#### WORK TO COMPLETE:
Once you find the line with "0.457 states/eV per atom |" in the entries below, return exactly every line from it through the line with "0.325 states/eV per atom |".

____

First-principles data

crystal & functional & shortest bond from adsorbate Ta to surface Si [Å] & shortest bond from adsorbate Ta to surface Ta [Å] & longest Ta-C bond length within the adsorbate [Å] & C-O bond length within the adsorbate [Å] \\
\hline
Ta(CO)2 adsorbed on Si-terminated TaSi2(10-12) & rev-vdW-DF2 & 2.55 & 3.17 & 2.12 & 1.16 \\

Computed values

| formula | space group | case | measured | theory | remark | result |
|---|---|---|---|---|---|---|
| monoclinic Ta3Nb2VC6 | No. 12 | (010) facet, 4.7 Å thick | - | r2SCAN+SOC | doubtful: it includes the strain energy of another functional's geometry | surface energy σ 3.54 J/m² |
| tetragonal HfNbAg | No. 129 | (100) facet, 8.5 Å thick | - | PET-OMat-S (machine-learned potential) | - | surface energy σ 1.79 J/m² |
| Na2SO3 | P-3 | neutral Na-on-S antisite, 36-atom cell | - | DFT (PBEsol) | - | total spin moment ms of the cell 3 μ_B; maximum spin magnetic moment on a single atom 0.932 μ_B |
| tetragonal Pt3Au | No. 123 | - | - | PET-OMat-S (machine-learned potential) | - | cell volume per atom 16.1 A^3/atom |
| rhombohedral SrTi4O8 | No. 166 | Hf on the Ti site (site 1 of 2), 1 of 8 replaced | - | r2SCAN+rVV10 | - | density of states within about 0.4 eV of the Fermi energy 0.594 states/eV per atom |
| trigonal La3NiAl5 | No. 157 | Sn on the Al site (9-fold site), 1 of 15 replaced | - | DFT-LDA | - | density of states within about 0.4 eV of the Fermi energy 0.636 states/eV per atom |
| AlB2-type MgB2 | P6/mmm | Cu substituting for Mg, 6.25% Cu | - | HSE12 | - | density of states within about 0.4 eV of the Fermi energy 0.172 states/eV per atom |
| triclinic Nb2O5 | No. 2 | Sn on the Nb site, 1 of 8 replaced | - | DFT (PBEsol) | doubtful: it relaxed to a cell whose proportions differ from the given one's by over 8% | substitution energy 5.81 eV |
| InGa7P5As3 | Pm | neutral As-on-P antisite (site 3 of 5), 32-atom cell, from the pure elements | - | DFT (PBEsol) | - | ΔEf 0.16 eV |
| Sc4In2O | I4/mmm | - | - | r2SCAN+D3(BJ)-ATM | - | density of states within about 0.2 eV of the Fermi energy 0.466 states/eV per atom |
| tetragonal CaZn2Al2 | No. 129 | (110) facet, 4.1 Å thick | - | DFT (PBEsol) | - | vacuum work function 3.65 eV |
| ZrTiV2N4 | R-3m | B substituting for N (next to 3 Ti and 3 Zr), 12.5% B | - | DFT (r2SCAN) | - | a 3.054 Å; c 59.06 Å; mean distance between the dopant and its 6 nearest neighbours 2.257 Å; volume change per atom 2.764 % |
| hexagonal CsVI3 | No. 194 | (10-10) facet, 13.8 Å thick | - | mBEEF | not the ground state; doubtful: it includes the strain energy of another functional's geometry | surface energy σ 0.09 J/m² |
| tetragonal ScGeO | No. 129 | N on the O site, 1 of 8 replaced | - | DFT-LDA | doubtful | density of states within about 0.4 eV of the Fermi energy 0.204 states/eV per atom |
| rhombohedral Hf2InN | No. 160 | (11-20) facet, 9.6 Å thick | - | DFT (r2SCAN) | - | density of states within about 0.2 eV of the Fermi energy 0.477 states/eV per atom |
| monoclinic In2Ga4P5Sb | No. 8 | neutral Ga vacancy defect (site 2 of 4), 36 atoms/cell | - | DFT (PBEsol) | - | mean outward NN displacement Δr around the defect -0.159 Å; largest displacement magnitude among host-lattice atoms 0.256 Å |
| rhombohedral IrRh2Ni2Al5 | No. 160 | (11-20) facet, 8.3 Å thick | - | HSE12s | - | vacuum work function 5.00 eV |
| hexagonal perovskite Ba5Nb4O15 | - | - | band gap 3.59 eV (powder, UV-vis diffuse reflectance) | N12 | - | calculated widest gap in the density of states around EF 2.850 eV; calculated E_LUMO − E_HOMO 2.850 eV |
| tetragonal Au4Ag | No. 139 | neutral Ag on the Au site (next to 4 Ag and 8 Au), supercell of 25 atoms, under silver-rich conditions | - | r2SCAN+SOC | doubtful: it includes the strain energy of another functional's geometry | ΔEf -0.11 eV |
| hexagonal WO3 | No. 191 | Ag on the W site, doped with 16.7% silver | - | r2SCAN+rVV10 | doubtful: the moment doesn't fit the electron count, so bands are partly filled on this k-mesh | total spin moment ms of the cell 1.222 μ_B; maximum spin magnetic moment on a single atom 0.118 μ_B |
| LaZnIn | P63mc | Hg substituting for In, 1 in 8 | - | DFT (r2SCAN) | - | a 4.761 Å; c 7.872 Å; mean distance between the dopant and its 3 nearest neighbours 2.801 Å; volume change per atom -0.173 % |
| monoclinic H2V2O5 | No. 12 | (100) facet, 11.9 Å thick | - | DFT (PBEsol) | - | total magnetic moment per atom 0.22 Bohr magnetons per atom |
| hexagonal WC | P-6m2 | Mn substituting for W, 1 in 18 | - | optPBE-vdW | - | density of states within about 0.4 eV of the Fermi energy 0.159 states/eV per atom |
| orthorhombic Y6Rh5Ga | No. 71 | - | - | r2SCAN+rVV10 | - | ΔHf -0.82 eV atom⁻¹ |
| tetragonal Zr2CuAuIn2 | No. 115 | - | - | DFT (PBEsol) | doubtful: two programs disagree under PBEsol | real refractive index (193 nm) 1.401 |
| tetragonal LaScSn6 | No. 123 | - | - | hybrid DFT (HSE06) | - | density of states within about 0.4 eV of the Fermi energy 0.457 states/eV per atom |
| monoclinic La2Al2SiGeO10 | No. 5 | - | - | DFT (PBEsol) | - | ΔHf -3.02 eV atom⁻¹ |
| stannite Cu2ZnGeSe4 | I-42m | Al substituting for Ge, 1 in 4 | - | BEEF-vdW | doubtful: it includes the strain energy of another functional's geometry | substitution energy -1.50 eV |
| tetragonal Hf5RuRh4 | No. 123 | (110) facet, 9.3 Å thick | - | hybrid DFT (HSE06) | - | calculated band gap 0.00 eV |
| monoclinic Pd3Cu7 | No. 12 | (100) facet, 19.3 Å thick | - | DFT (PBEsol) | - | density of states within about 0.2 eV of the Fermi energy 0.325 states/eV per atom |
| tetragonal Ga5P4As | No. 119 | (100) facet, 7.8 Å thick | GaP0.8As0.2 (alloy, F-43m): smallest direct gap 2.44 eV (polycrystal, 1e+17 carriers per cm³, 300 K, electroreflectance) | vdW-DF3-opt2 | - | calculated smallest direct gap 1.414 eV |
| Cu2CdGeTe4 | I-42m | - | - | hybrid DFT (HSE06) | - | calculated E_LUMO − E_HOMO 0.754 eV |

____

#### EXERCISE RESULT:
| tetragonal LaScSn6 | No. 123 | - | - | hybrid DFT (HSE06) | - | density of states within about 0.4 eV of the Fermi energy 0.457 states/eV per atom |
| monoclinic La2Al2SiGeO10 | No. 5 | - | - | DFT (PBEsol) | - | ΔHf -3.02 eV atom⁻¹ |
| stannite Cu2ZnGeSe4 | I-42m | Al substituting for Ge, 1 in 4 | - | BEEF-vdW | doubtful: it includes the strain energy of another functional's geometry | substitution energy -1.50 eV |
| tetragonal Hf5RuRh4 | No. 123 | (110) facet, 9.3 Å thick | - | hybrid DFT (HSE06) | - | calculated band gap 0.00 eV |
| monoclinic Pd3Cu7 | No. 12 | (100) facet, 19.3 Å thick | - | DFT (PBEsol) | - | density of states within about 0.2 eV of the Fermi energy 0.325 states/eV per atom |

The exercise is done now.